Task:
I need the lines below from the one with "DFT results" down to the one with "r²SCAN | 11.8 |" reproduced exactly, both ends included, and nothing else.

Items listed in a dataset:
○ ○ ○ ○ ○

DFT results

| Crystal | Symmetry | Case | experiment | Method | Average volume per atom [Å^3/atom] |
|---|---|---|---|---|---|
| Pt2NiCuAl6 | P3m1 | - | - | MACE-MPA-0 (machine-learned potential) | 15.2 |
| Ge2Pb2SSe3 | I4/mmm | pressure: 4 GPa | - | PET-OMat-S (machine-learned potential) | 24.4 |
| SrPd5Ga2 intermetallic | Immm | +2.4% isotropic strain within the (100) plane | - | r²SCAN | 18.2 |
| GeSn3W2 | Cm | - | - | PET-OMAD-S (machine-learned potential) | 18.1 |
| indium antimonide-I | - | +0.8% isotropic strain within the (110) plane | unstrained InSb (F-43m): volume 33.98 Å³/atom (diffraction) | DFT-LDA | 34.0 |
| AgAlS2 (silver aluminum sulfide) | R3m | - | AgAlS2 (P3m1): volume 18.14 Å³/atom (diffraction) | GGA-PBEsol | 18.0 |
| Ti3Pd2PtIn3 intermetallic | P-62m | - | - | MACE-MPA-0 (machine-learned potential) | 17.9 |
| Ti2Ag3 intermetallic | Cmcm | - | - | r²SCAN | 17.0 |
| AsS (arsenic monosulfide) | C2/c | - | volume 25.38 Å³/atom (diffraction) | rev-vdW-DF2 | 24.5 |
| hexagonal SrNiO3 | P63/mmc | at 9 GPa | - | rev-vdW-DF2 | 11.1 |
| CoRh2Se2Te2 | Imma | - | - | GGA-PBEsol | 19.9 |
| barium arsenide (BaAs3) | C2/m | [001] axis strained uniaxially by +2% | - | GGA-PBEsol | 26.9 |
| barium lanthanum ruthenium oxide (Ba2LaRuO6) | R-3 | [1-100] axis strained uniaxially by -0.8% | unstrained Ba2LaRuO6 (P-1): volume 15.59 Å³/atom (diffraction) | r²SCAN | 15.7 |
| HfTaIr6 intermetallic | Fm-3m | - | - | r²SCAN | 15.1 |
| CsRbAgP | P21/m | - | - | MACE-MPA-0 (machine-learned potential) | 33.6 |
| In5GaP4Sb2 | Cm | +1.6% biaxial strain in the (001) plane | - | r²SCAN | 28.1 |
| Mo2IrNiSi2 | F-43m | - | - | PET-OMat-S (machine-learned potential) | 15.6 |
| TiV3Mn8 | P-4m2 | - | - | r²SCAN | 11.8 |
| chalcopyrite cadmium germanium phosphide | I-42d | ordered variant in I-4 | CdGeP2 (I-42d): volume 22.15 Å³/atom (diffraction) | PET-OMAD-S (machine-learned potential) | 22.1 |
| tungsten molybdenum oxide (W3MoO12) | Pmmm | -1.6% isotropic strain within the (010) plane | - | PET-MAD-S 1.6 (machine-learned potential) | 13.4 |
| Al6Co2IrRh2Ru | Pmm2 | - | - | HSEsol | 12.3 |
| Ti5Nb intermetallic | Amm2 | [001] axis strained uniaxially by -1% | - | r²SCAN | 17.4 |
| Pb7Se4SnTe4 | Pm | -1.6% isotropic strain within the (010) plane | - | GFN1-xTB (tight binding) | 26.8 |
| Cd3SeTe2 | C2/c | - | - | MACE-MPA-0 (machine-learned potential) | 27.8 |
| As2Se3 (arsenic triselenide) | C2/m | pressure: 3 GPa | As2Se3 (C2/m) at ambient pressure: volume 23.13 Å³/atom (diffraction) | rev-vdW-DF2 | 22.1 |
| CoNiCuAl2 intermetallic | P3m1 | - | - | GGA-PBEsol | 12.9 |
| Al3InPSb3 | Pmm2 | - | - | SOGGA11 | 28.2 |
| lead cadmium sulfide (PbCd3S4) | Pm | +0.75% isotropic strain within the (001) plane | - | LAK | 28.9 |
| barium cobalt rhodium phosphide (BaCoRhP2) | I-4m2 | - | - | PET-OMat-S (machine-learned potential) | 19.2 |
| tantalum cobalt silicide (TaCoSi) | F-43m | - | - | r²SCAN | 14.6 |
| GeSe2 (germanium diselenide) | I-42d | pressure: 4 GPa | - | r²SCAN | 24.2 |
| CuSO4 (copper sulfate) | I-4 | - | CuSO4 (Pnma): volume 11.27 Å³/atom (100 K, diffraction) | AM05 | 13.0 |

○ ○ ○ ○ ○

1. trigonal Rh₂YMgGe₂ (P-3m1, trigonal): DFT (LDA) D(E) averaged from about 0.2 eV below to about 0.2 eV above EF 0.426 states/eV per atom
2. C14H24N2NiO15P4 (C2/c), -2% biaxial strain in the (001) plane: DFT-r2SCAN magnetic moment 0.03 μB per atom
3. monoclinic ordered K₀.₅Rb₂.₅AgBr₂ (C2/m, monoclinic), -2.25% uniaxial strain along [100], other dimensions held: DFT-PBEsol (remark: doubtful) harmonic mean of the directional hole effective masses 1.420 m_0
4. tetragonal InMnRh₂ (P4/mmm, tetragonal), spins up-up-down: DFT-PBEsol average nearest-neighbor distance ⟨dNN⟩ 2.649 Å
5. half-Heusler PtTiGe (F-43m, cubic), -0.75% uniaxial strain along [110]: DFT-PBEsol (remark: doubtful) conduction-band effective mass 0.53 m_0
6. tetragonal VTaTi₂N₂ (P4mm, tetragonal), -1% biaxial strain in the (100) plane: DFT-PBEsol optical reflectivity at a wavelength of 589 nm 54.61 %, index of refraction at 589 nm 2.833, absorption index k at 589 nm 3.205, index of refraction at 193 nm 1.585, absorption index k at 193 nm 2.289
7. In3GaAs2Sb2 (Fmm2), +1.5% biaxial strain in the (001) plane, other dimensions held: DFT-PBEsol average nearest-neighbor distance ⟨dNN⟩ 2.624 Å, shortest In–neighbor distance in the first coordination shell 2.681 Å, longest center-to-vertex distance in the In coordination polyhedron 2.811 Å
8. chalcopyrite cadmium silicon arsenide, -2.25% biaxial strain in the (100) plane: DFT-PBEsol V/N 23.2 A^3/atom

○ ○ ○ ○ ○

Solution:
DFT results

| Crystal | Symmetry | Case | experiment | Method | Average volume per atom [Å^3/atom] |
|---|---|---|---|---|---|
| Pt2NiCuAl6 | P3m1 | - | - | MACE-MPA-0 (machine-learned potential) | 15.2 |
| Ge2Pb2SSe3 | I4/mmm | pressure: 4 GPa | - | PET-OMat-S (machine-learned potential) | 24.4 |
| SrPd5Ga2 intermetallic | Immm | +2.4% isotropic strain within the (100) plane | - | r²SCAN | 18.2 |
| GeSn3W2 | Cm | - | - | PET-OMAD-S (machine-learned potential) | 18.1 |
| indium antimonide-I | - | +0.8% isotropic strain within the (110) plane | unstrained InSb (F-43m): volume 33.98 Å³/atom (diffraction) | DFT-LDA | 34.0 |
| AgAlS2 (silver aluminum sulfide) | R3m | - | AgAlS2 (P3m1): volume 18.14 Å³/atom (diffraction) | GGA-PBEsol | 18.0 |
| Ti3Pd2PtIn3 intermetallic | P-62m | - | - | MACE-MPA-0 (machine-learned potential) | 17.9 |
| Ti2Ag3 intermetallic | Cmcm | - | - | r²SCAN | 17.0 |
| AsS (arsenic monosulfide) | C2/c | - | volume 25.38 Å³/atom (diffraction) | rev-vdW-DF2 | 24.5 |
| hexagonal SrNiO3 | P63/mmc | at 9 GPa | - | rev-vdW-DF2 | 11.1 |
| CoRh2Se2Te2 | Imma | - | - | GGA-PBEsol | 19.9 |
| barium arsenide (BaAs3) | C2/m | [001] axis strained uniaxially by +2% | - | GGA-PBEsol | 26.9 |
| barium lanthanum ruthenium oxide (Ba2LaRuO6) | R-3 | [1-100] axis strained uniaxially by -0.8% | unstrained Ba2LaRuO6 (P-1): volume 15.59 Å³/atom (diffraction) | r²SCAN | 15.7 |
| HfTaIr6 intermetallic | Fm-3m | - | - | r²SCAN | 15.1 |
| CsRbAgP | P21/m | - | - | MACE-MPA-0 (machine-learned potential) | 33.6 |
| In5GaP4Sb2 | Cm | +1.6% biaxial strain in the (001) plane | - | r²SCAN | 28.1 |
| Mo2IrNiSi2 | F-43m | - | - | PET-OMat-S (machine-learned potential) | 15.6 |
| TiV3Mn8 | P-4m2 | - | - | r²SCAN | 11.8 |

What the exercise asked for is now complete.